QUESTIONS of the MOMENT...

"Is there any way to improve Average Variance Extracted (AVE) in a Latent Variable (LV) X?"

(The APA citation for this paper is Ping, R. A. (2007). "Is there any way to improve Average Variance Extracted (AVE) in a Latent Variable (LV) X?" [on-line paper]. http://home.att.net/~rpingjr/LowAVE.doc)

Low AVE in an LV may or may not always be "fatal" to publishing a model test. Experience suggests that not all reviewers accept AVE as "the" measure of convergent validity, some prefer reliability for reasons that will be explained later. Thus, if an LV is reliable, that may be a sufficient demonstration of convergent validity for some reviewers. However, low AVE can also produce discriminant validity problems (see "Notes on Salesperson-Employer Relationships..." under the "Socio-Economic Relationship Termination" menu pick on the "Home" web page). Nevertheless, because some authors and reviewers do not accept AVE, they may prefer other discriminant validity criteria (see p. 13 of Step V in the "Testing Latent Variable Models with Survey Data" monograph on this web page).

The logic for possibly ignoring AVE might be that most "interesting" theoretical model testing studies involve a "first-time" model and an initial test that together could/should be viewed as largely "exploratory." This "first test" usually uses new measures in new models tested for the first time, etc., and insisting that the new measures be "perfect" may be inappropriate for a "first-time" study because new knowledge would go unpublished until a "perfect" study is attained. The AVE adherents of course might reply that concluding anything from measures that are more than 50% error is ill advised, because there are so few replication studies.

In my opinion, an AVE slightly below 0.50 may be acceptable in a really "interesting" "first-time" study, 1) if it does not produce discriminant validity problems, 2) the diminished AVE is noted and discussed in the Limitations section of the paper, 3) any significant effects involving the low AVE LV's are held to a higher significance requirement (e.g., |t| >= 2.2 rather than |t| >= 2.0), and 4) any discussion of interpretation, and especially implications, involving the low AVE LV's are clearly labeled as "very provisional" and in need of replication. (A little-used procedure for obtaining an additional replication study to "confirm," or at least investigate further, low AVE results is a "Scenario Analysis"--see "Step III" in the "Testing Latent Variable Models with Survey Data" monograph on the previous web page.) The logic would be that the model may be too interesting to suppress its first test. In different words, the focus of the paper should shift to the new theory developed, and the contributions include that more measurement work is needed on the low AVE measures. For emphasis, the alternative with low AVE would be a propositional paper, which might be considerably less "interesting."

Nevertheless, AVE can occasionally be improved by "weeding" a measure by maximizing reliability (reliability and AVE are strongly correlated in real-world data), or using the "EXCEL template for weeding measures..." on the previous web page. In case of discriminant validity problems, a little-known "residual centering" procedure could be used. Please e-mail me for details.

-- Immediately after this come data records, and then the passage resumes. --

Relaxed structures from a DFT study of interstitial H near the interface of SiO2 on Si0.75Ge0.25(001) strained to Si

They can include metastable forms and reference structures, such as a clean host or a free molecule. Learned potentials proposed many of the starting structures, and made any amorphous part.

A periodic cell (Ge20H7O69Si113, charge -1), relaxed in HSE06:
209
Lattice="10.8886 0 0 0 10.8886 0 0.5327 0.1803 30.2467" pbc="T T T"
O 2.823 8.188 0.174
O 8.326 2.707 0.273
Si 1.668 7.092 0.621
Si 1.292 1.272 0.728
Si 4.412 4.12 0.651
Si 3.941 9.31 0.655
Si 7.25 1.562 0.784
Si 7.467 7.377 0.784
Si 9.155 9.103 0.763
Si 9.442 3.773 0.862
Si 2.827 5.414 1.867
Si 2.824 0.026 1.991
Si 8.326 5.521 1.989
Si 0.099 8.194 1.98
Si 5.591 8.199 1.959
Si 5.68 2.765 2.066
Si 8.293 10.843 2.106
Si 0.054 2.599 2.189
Si 4.214 1.397 3.339
Si 1.509 4.064 3.33
Si 4.216 6.774 3.272
Si 6.999 4.15 3.406
Si 9.706 6.799 3.392
Si 1.468 9.542 3.356
Si 6.855 9.548 3.422
Si 9.614 1.27 3.525
Si 2.874 8.164 4.65
Si 2.876 2.751 4.723
Si 8.301 8.184 4.714
Ge 5.519 0.03 4.805
Si 8.31 2.751 4.772
Ge 0.157 5.412 4.775
Ge 5.537 5.444 4.76
Ge 0.114 10.805 4.851
Ge 1.549 6.847 6.146
Si 4.144 9.498 6.13
Ge 1.512 1.384 6.159
Ge 6.953 1.413 6.193
Si 9.665 4.043 6.167
Si 4.189 4.072 6.166
Ge 6.949 6.84 6.16
Si 9.601 9.463 6.205
Si 2.873 5.441 7.546
Si 8.304 5.394 7.512
Si 10.991 8.146 7.548
Si 5.511 8.189 7.52
Si 2.841 10.86 7.538
Si 11.005 2.717 7.564
Si 5.55 2.756 7.551
Si 8.293 10.862 7.57
Si 4.173 1.388 8.867
Si 9.636 1.36 8.929
Si 1.52 4.055 8.892
Si 6.938 4.085 8.908
Si 9.683 6.713 8.853
Si 4.209 6.816 8.92
H 9.433 9.321 8.94
Si 1.47 9.509 8.898
Si 6.837 9.564 8.868
Si 8.526 8.392 9.97
Si 8.298 2.746 10.286
Si 2.907 2.762 10.268
Ge 11.008 5.364 10.277
Ge 5.636 5.498 10.317
Si 2.851 8.197 10.269
Ge 5.484 10.915 10.275
Ge 11.021 10.882 10.319
Ge 7.124 6.973 11.589
Ge 1.56 1.395 11.679
Ge 6.888 1.408 11.695
Si 4.253 4.1 11.673
Si 9.64 4.057 11.715
Ge 1.507 6.787 11.666
Si 9.629 9.501 11.681
Si 4.156 9.555 11.694
Si 11.04 2.721 13.041
Si 10.937 8.1 13.015
Si 5.585 8.214 12.952
Si 8.221 10.819 12.993
Si 5.537 2.79 13.148
Si 2.922 5.434 13.054
Si 8.309 5.461 13.056
Si 2.86 10.905 13.135
Si 9.61 1.292 14.242
Si 4.277 6.901 14.344
Si 1.422 9.433 14.314
Si 1.556 4.062 14.389
Si 6.859 9.52 14.411
Si 4.184 1.424 14.549
Si 6.985 4.145 14.473
Si 9.633 6.79 14.481
Si 10.889 10.749 15.576
Si 8.373 2.659 15.676
Si 2.816 8.16 15.689
Ge 11.092 5.418 15.791
Ge 5.767 5.742 15.816
Si 8.255 8.213 15.782
Si 3.015 2.975 15.927
Ge 5.58 10.92 15.891
O 1.054 0.863 16.33
Si 10.073 3.626 16.95
Si 7.303 1.168 17.126
Si 4.202 4.606 17.055
Si 1.816 6.575 17.099
Si 3.962 9.613 17.087
Si 9.399 9.75 17.064
Si 0.799 2.017 17.432
O 2.306 2.626 17.425
Ge 6.93 7.176 17.488
O 3.025 5.606 17.634
O 8.366 10.908 17.63
H 3.033 10.528 17.804
O 5.021 3.986 18.323
H 9.642 4.003 18.308
O 6.808 2.023 18.43
O 1.097 7.212 18.417
O 9.984 8.961 18.384
Si 5.341 8.568 18.606
O 11.194 1.268 18.782
Si 6.316 3.414 19.084
Si 10.627 7.68 19.14
O 7.543 4.48 19.153
O 9.587 6.427 19.195
Si 8.006 6.033 19.371
O 5.934 9.857 19.461
O 4.761 7.548 19.768
Si 10.91 1.272 20.36
O 5.827 3.12 20.582
O 11.044 8.166 20.628
O 9.323 1.209 20.736
O 0.653 2.63 20.93
Si 5.635 10.422 20.947
O 4.641 0.801 21.008
O 7.749 6.328 20.967
O 0.688 10.806 20.965
O 3.246 2.98 21.244
Si 4.708 2.357 21.447
Si 4.574 7.689 21.37
Si 10.923 9.459 21.583
O 7.03 10.912 21.572
O 1.594 4.985 21.651
O 3.053 7.279 21.731
Si 8.586 0.265 21.836
Si 1.779 3.366 21.807
O 4.928 9.22 21.783
O 9.342 9.725 21.833
O 5.54 6.709 22.207
Si 7.029 6.127 22.404
Si 2.335 6.096 22.56
O 6.979 4.571 22.872
O 5.21 2.542 22.977
O 0.765 9.181 22.987
O 8.734 0.946 23.286
O 1.532 2.845 23.312
O 3.47 5.272 23.363
O 7.738 6.966 23.598
O 1.339 6.726 23.657
Si 6.198 3.508 23.819
H 1.974 3.265 24.054
Si 0.666 8.097 24.172
O 10.029 7.778 24.511
Si 8.086 1.214 24.729
O 7.202 2.565 24.656
O 5.326 4.349 24.893
Si 3.919 5.125 24.894
Si 8.593 7.237 24.942
O 7.181 10.818 25.169
O 1.383 8.67 25.48
O 2.738 4.226 25.555
O 4.062 6.575 25.572
O 9.317 1.462 25.744
O 8.744 5.841 25.761
O 7.948 8.383 25.897
O 5.437 8.835 25.97
H 2.847 10.625 26.119
Si 6.877 9.57 26.167
O 0.759 2.698 26.399
Si 4.541 7.666 26.667
Si 2.146 9.458 26.664
Si 10.153 2.247 26.874
Si 2.031 3.58 26.858
O 9.36 3.625 27.212
Si 8.977 5.205 27.232
O 3.236 8.404 27.279
O 3.123 2.64 27.577
O 5.303 4.158 27.662
O 6.914 10.198 27.664
O 1.617 4.788 27.831
O 5.392 6.838 27.776
O 1.076 9.964 27.766
O 10.186 6.037 27.943
O 5.359 1.455 27.996
O 10.34 1.189 28.089
O 7.602 5.38 28.052
Si 4.569 2.836 28.266
Si 6.024 5.454 28.343
Si 6.148 0.244 28.745
Si 0.578 5.536 28.812
Si 11.022 10.778 28.801
O 9.926 9.759 29.428
O 1.39 6.729 29.532
H 7.719 7.318 29.597
O 5.107 10.203 29.561
O 7.217 0.953 29.713
O 4.41 3.148 29.843
O 10.904 4.465 29.866
O 5.775 5.368 29.944
H 2.381 2.403 30.012
O 0.979 0.368 30.08

A periodic cell (Ge20H7O69Si113, net moment 1 μB), relaxed in HSE06:
209
Lattice="10.8886 0 0 0 10.8886 0 0.5327 0.1803 30.2467" pbc="T T T"
O 2.846 8.18 0.168
O 8.349 2.699 0.266
Si 4.429 4.114 0.637
Si 1.688 7.085 0.604
Si 3.967 9.301 0.637
Si 1.307 1.262 0.714
Si 7.273 1.552 0.764
Si 9.465 3.766 0.848
Si 7.488 7.366 0.779
Si 9.176 9.095 0.757
Si 2.844 5.408 1.856
Si 5.61 8.188 1.949
Si 2.855 0.02 1.966
Si 5.702 2.749 2.043
Si 8.349 5.509 1.98
Si 0.126 8.186 1.968
Si 8.317 10.839 2.097
Si 0.076 2.594 2.18
Si 4.234 1.392 3.322
Si 1.53 4.058 3.319
Si 4.235 6.761 3.262
Si 1.515 9.53 3.331
Si 7.027 4.117 3.384
Si 9.729 6.793 3.376
Si 6.881 9.537 3.405
Si 9.642 1.262 3.517
Si 2.9 2.748 4.711
Ge 5.558 5.407 4.72
Si 2.902 8.155 4.652
Si 8.324 8.174 4.698
Si 8.339 2.738 4.773
Ge 0.166 5.397 4.76
Ge 0.172 10.8 4.813
Ge 5.531 10.899 4.78
Ge 1.538 1.384 6.147
Ge 1.564 6.823 6.129
Ge 6.97 6.799 6.108
Si 4.176 9.493 6.134
Ge 6.948 1.401 6.169
Si 9.682 4.043 6.175
Si 4.21 4.068 6.156
Si 9.66 9.462 6.155
Si 5.572 2.755 7.546
Si 2.889 5.436 7.542
Si 8.324 5.415 7.512
Si 0.134 8.14 7.522
Si 5.549 8.129 7.47
Si 2.857 10.854 7.526
Si 8.374 10.891 7.481
Si 0.142 2.716 7.556
Si 7.161 9.305 8.662
Si 4.133 1.438 8.839
Si 9.649 1.369 8.916
Si 1.519 4.069 8.894
Si 6.962 4.085 8.894
Si 4.214 6.828 8.911
Si 9.691 6.756 8.868
Si 1.484 9.507 8.88
H 6.308 10.19 9.669
Si 8.366 8.095 10.214
Si 8.302 2.748 10.282
Si 2.865 2.758 10.276
Ge 5.578 5.435 10.287
Ge 11.018 5.387 10.269
Si 2.848 8.2 10.266
Ge 11.002 10.857 10.289
Ge 5.242 0.304 10.542
Si 9.589 9.48 11.633
Ge 1.523 1.377 11.682
Si 4.213 4.077 11.694
Si 9.644 4.069 11.702
Ge 1.508 6.8 11.674
Ge 6.97 6.841 11.688
Ge 6.905 1.502 11.78
Si 4.077 9.557 11.756
Si 11.019 2.724 13.041
Si 10.921 8.117 13.002
Si 5.548 8.248 12.991
Si 8.21 10.817 12.979
Si 2.905 5.441 13.063
Si 8.319 5.437 13.091
Si 5.517 2.832 13.205
Si 2.803 10.914 13.182
Si 9.588 1.293 14.241
Si 1.373 9.438 14.345
Si 1.541 4.063 14.392
Si 4.255 6.9 14.365
Si 6.86 9.537 14.426
Si 6.96 4.172 14.527
Si 9.627 6.813 14.484
Si 4.161 1.433 14.568
Si 10.856 10.765 15.601
Si 8.354 2.658 15.684
Si 2.791 8.168 15.696
Ge 11.075 5.422 15.79
Si 8.25 8.227 15.795
Si 3.001 2.989 15.94
Ge 5.755 5.777 15.855
Ge 5.558 10.926 15.901
O 1.037 0.892 16.314
Si 10.056 3.632 16.953
Si 7.275 1.178 17.141
Si 4.184 4.621 17.075
Si 1.794 6.583 17.106
Si 3.942 9.617 17.096
Si 9.378 9.77 17.094
Si 0.785 2.026 17.44
O 2.291 2.639 17.432
Ge 6.927 7.204 17.511
O 2.999 5.615 17.641
O 8.33 10.915 17.647
H 3.009 10.543 17.792
O 4.998 4 18.339
H 9.61 4.017 18.303
O 6.779 2.04 18.431
O 1.073 7.235 18.408
O 9.957 8.972 18.403
Si 5.328 8.587 18.623
O 11.178 1.262 18.775
Si 6.296 3.429 19.1
O 7.525 4.493 19.146
O 9.578 6.432 19.192
Si 10.612 7.69 19.155
Si 8 6.039 19.384
O 5.912 9.882 19.462
O 4.762 7.555 19.775
Si 10.906 1.274 20.361
O 5.817 3.132 20.597
O 11.038 8.171 20.636
O 9.32 1.213 20.733
O 0.654 2.638 20.91
O 4.635 0.811 21.023
O 7.746 6.331 20.973
Si 5.628 10.434 20.961
O 0.688 10.809 20.961
O 3.24 2.987 21.254
Si 4.573 7.693 21.381
Si 4.699 2.366 21.466
O 1.589 4.992 21.648
Si 10.924 9.467 21.593
O 7.031 10.916 21.571
O 3.053 7.281 21.73
Si 8.585 0.272 21.841
Si 1.768 3.373 21.806
O 4.929 9.224 21.788
O 9.344 9.734 21.841
O 5.542 6.712 22.212
Si 7.029 6.127 22.415
Si 2.335 6.098 22.561
O 6.982 4.57 22.873
O 5.208 2.547 22.991
O 0.773 9.187 22.991
O 8.736 0.962 23.283
O 1.505 2.85 23.306
O 3.472 5.27 23.358
O 7.745 6.965 23.6
O 1.346 6.729 23.661
Si 6.202 3.511 23.829
H 1.954 3.259 24.05
Si 0.674 8.101 24.176
O 10.037 7.781 24.509
Si 8.09 1.216 24.731
O 7.204 2.567 24.668
O 5.334 4.361 24.898
Si 3.92 5.126 24.891
Si 8.605 7.234 24.942
O 7.188 10.813 25.156
O 2.746 4.215 25.547
O 1.391 8.673 25.484
O 4.056 6.575 25.572
O 9.32 1.456 25.749
O 8.759 5.836 25.758
O 7.958 8.377 25.897
O 5.445 8.831 25.963
H 2.859 10.63 26.118
Si 6.887 9.565 26.153
O 0.769 2.687 26.399
Si 4.548 7.665 26.661
Si 2.161 9.461 26.663
Si 2.042 3.57 26.849
Si 10.162 2.241 26.873
O 9.373 3.621 27.217
Si 8.989 5.2 27.228
O 3.25 8.408 27.281
O 3.135 2.632 27.573
O 5.316 4.153 27.661
O 6.932 10.194 27.65
O 1.632 4.78 27.822
O 5.4 6.835 27.771
O 1.095 9.965 27.773
O 10.197 6.032 27.945
O 5.375 1.452 27.998
O 10.349 1.186 28.094
O 7.615 5.379 28.051
Si 4.581 2.832 28.259
Si 6.035 5.452 28.333
Si 6.17 0.237 28.729
Si 0.595 5.531 28.799
Si 11.031 10.773 28.797
O 9.938 9.749 29.426
O 1.409 6.724 29.522
H 7.742 7.307 29.593
O 5.136 10.191 29.55
O 7.245 0.936 29.702
O 4.418 3.143 29.84
O 10.933 4.462 29.866
O 5.788 5.367 29.939
H 2.39 2.389 29.991
O 0.976 0.356 30.093

A periodic cell (Ge20H7O69Si113, net moment 1 μB), relaxed in HSE06:
209
Lattice="10.8886 0 0 0 10.8886 0 0.5327 0.1803 30.2467" pbc="T T T"
O 2.823 8.188 0.178
O 8.326 2.708 0.274
Si 4.411 4.12 0.642
Si 1.667 7.092 0.613
Si 3.941 9.312 0.648
Si 1.288 1.268 0.718
Si 7.25 1.562 0.775
Si 7.466 7.377 0.777
Si 9.154 9.104 0.756
Si 9.444 3.773 0.856
Si 2.826 5.414 1.86
Si 2.821 0.026 1.985
Si 8.326 5.522 1.982
Si 0.099 8.194 1.974
Si 5.591 8.198 1.951
Si 5.679 2.765 2.058
Si 8.293 10.844 2.101
Si 0.054 2.596 2.184
Si 4.211 1.399 3.327
Si 1.509 4.062 3.319
Si 4.214 6.774 3.263
Si 6.999 4.149 3.397
Si 9.704 6.801 3.385
Si 1.465 9.543 3.353
Si 6.856 9.546 3.414
Si 9.615 1.268 3.522
Si 2.877 8.167 4.645
Si 2.876 2.753 4.713
Ge 5.535 5.441 4.746
Si 8.3 8.184 4.712
Si 8.314 2.755 4.766
Ge 0.151 5.404 4.76
Ge 5.509 10.912 4.789
Ge 0.115 10.805 4.853
Ge 1.551 6.833 6.121
Ge 6.945 6.837 6.145
Si 4.145 9.5 6.131
Ge 1.516 1.387 6.151
Ge 6.936 1.418 6.165
Si 9.668 4.045 6.169
Si 4.19 4.072 6.156
Si 9.599 9.462 6.21
Si 5.546 2.752 7.541
Si 2.87 5.439 7.535
Si 8.298 5.402 7.503
Si 11.007 8.127 7.529
Si 5.521 8.186 7.512
Si 2.835 10.862 7.534
Si 8.272 10.884 7.546
Si 11.008 2.712 7.56
Si 4.175 1.384 8.859
Si 9.629 1.356 8.921
Si 1.518 4.058 8.884
Si 6.949 4.071 8.89
Si 9.679 6.722 8.852
Si 4.197 6.828 8.902
Si 1.466 9.501 8.89
Si 6.851 9.562 8.867
H 9.344 9.179 9.097
Si 8.413 8.284 10.089
Si 8.3 2.743 10.287
Si 2.901 2.755 10.258
Ge 11.016 5.376 10.276
Ge 5.598 5.46 10.27
Si 2.849 8.199 10.269
Ge 5.497 10.923 10.273
Ge 11.003 10.865 10.312
Ge 1.554 1.388 11.669
Ge 6.89 1.415 11.7
Si 4.239 4.086 11.68
Si 9.656 4.053 11.703
Ge 1.513 6.792 11.67
Ge 7.013 6.864 11.666
Si 9.615 9.492 11.695
Si 4.152 9.571 11.68
Si 11.049 2.721 13.039
Si 10.947 8.103 13.023
Si 5.571 8.255 12.973
Si 8.221 10.832 13.001
Si 2.924 5.437 13.056
Si 8.349 5.445 13.077
Si 2.861 10.914 13.132
Si 5.54 2.792 13.152
Si 9.619 1.297 14.244
Si 4.285 6.893 14.348
Si 1.43 9.441 14.317
Si 1.562 4.063 14.391
Si 6.874 9.534 14.427
Si 6.98 4.149 14.482
Si 9.647 6.804 14.496
Si 4.185 1.429 14.552
Si 10.897 10.755 15.582
Si 8.38 2.665 15.676
Si 2.825 8.164 15.685
Ge 11.098 5.415 15.794
Ge 5.777 5.752 15.828
Si 8.259 8.217 15.794
Si 3.019 2.979 15.933
Ge 5.577 10.925 15.898
O 1.062 0.879 16.32
Si 10.078 3.628 16.957
Si 7.303 1.177 17.129
Si 4.207 4.609 17.062
Si 1.82 6.58 17.1
Si 3.963 9.615 17.091
Si 9.408 9.759 17.072
Si 0.804 2.018 17.441
O 2.31 2.633 17.427
Ge 6.936 7.183 17.502
O 3.03 5.612 17.629
O 8.37 10.917 17.62
H 3.022 10.532 17.788
O 5.029 3.993 18.323
H 9.638 4.013 18.309
O 6.812 2.033 18.425
O 1.098 7.226 18.405
O 9.986 8.967 18.386
Si 5.34 8.575 18.617
O 11.194 1.259 18.777
Si 6.322 3.421 19.092
O 7.55 4.486 19.147
Si 10.634 7.687 19.146
O 9.594 6.433 19.19
Si 8.017 6.034 19.383
O 5.932 9.868 19.456
O 4.763 7.551 19.769
Si 10.917 1.273 20.363
O 5.834 3.125 20.586
O 11.054 8.172 20.628
O 9.331 1.213 20.736
O 0.665 2.637 20.911
O 4.646 0.809 21.005
O 7.757 6.33 20.97
Si 5.638 10.43 20.95
O 0.698 10.808 20.965
O 3.253 2.991 21.236
Si 4.576 7.693 21.376
Si 4.71 2.364 21.451
O 1.597 4.99 21.649
Si 10.931 9.464 21.589
O 7.038 10.916 21.564
O 3.056 7.282 21.73
Si 8.592 0.268 21.838
Si 1.784 3.371 21.802
O 4.932 9.225 21.778
O 9.349 9.728 21.828
O 5.547 6.714 22.204
Si 7.034 6.13 22.412
Si 2.338 6.099 22.562
O 6.981 4.574 22.873
O 5.212 2.547 22.979
O 0.77 9.184 22.991
O 8.738 0.946 23.287
O 1.534 2.839 23.301
O 3.476 5.274 23.361
O 7.744 6.971 23.599
O 1.345 6.728 23.66
Si 6.201 3.511 23.824
H 1.971 3.256 24.048
Si 0.671 8.098 24.178
O 10.035 7.778 24.516
Si 8.087 1.214 24.73
O 7.206 2.567 24.658
O 5.33 4.354 24.897
Si 3.92 5.126 24.895
Si 8.598 7.24 24.946
O 7.18 10.819 25.167
O 1.388 8.673 25.484
O 2.74 4.221 25.551
O 4.057 6.573 25.577
O 9.315 1.458 25.749
O 8.744 5.841 25.763
O 7.951 8.385 25.899
O 5.438 8.833 25.966
H 2.849 10.633 26.125
Si 6.877 9.569 26.162
O 0.758 2.697 26.396
Si 4.541 7.668 26.666
Si 2.151 9.462 26.666
Si 10.153 2.247 26.872
Si 2.03 3.579 26.852
O 9.361 3.625 27.217
Si 8.975 5.203 27.232
O 3.241 8.409 27.284
O 3.118 2.64 27.579
O 5.298 4.161 27.664
O 6.911 10.196 27.662
O 1.615 4.788 27.826
O 5.393 6.842 27.779
O 1.081 9.963 27.773
O 5.359 1.458 27.997
O 10.181 6.036 27.951
O 10.343 1.192 28.094
O 7.602 5.377 28.057
Si 4.566 2.838 28.262
Si 6.022 5.456 28.339
Si 6.148 0.245 28.738
Si 0.578 5.535 28.806
Si 11.02 10.777 28.797
O 9.922 9.758 29.426
O 1.389 6.729 29.53
H 7.719 7.316 29.591
O 5.107 10.208 29.563
O 7.218 0.948 29.713
O 4.406 3.146 29.843
O 10.915 4.466 29.872
O 5.774 5.371 29.944
H 2.376 2.398 30.001
O 0.967 0.359 30.091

Clustering the cases, using Ward's method and squared Euclidean distance, into 3 groups sometimes improves AVE. The cases should cluster into 2 large clusters (e.g., the respondents who reported high values of the study variables, and respondents who reported low values of the study variables), and a (hopefully) small cluster of "oddball" cases, some of which may be candidates for omission from the data set. (Experience suggests these oddball cases, especially those near the centroid of the oddball cluster, tend to contribute disportionately to error in structural equation analysis.) In my opinion, dropping these cases before any structural models are estimated it is still "good science"--e.g., similar to dropping incomplete, echeloned, etc. questionnaires.

"Bootstrapping" could also be used to investigate AVE, and possibly improve it (see p. 17 of Step V in "Testing Latent Variable Models with Survey Data" monograph on the previous web page). Experience suggests that AVE may vary across bootstrap subsamples, suggesting that there is a case(s) in the sample that is contributing to low AVE.

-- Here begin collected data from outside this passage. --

S -8.786 -5.026 -4.877
Ba -2.947 -3.053 -4.866
S -8.682 -0.88 -4.909
Ba -2.883 -11.076 -4.849
S -11.874 -11.011 -4.194
S -11.9 -3.073 -4.182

However, reporting the results from this sort of thing may be tricky. One option would be to report the average AVE from the bootstrap (if it is more "acceptable" than the full sample AVE). Another would be to drop offending case(s) if they improve AVE. A third option might be to do both. In all cases, a) the full sample AVE probably should be reported, b) a brief comment to the effect that the bootstrap or the omitted case(s) AVE were reported to shed additional light on the sample's underlying error structure (i.e., the low AVE may have been due to cases), and c) measurement and structural model results from the full sample and omitted case(s) probably should be reported.

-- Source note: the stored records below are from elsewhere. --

O 3.097 6.004 19.57
O 8.525 10.094 19.567
O 0.85 11.589 19.648
O 6.106 7.676 19.808
O 3.128 10.281 19.771
Si 7.967 4.137 19.95
Si 1.912 5.349 20.441
Si 0.28 7.932 20.542
Si 7.432 10.861 20.469
Si 1.775 10.656 20.596
O 1.008 6.554 21.027
O 1.082 9.26 21.022
H 9.844 7.97 21.192
Si 6.113 8.195 21.334
O 6.65 9.723 21.316
O 8.286 4.141 21.508
O 8.109 11.893 21.512
O 2.519 4.526 21.68
O 4.629 8.226 22.001
O 1.975 11.477 21.963
O 6.99 7.219 22.308
O 3.124 2.116 22.589
O 4.979 3.999 22.572
Si 3.384 3.705 22.741
Si 7.727 0.848 23.001
O 6.642 2.036 22.987
Si 8.751 4.618 22.958
O 9.203 6.181 23.021
Si 2.11 0.996 23.167
O 9.997 3.738 23.458
Si 8.111 7.289 23.496
Si 6.113 3.43 23.597
Si 4.446 8.347 23.609
O 0.738 1.711 23.652
O 8.42 8.885 23.653
O 9.063 1.289 23.765
O 7.396 4.392 23.838
O 7.031 11.187 23.781
O 3.199 9.284 23.98
Si 10.234 2.308 24.188
O 4.131 6.87 24.213
O 5.82 8.948 24.241
O 2.966 4.071 24.271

Curiously, experience suggests that measurement and structural model results from omitting cases to improve AVE's in the neighborhood of .5 are not particularly sensitive to the omitted case(s), based on AVE. In real-world data, a borderline significance(s) may change. In different words, an LV with an AVE of .45 is practically the same in its measurement and structural models as it is with an AVE of .5 in real-world data. (However, this is not the case as AVE continues to move away from .5 in either direction.)

However, while the above procedures sometimes "improve" convergent validity, experience suggests that they usually will not remedy discriminant validity problems. (There are other procedures to improve discriminant validity, but at some point it may be "better science" to simply admit that the measures need more work.)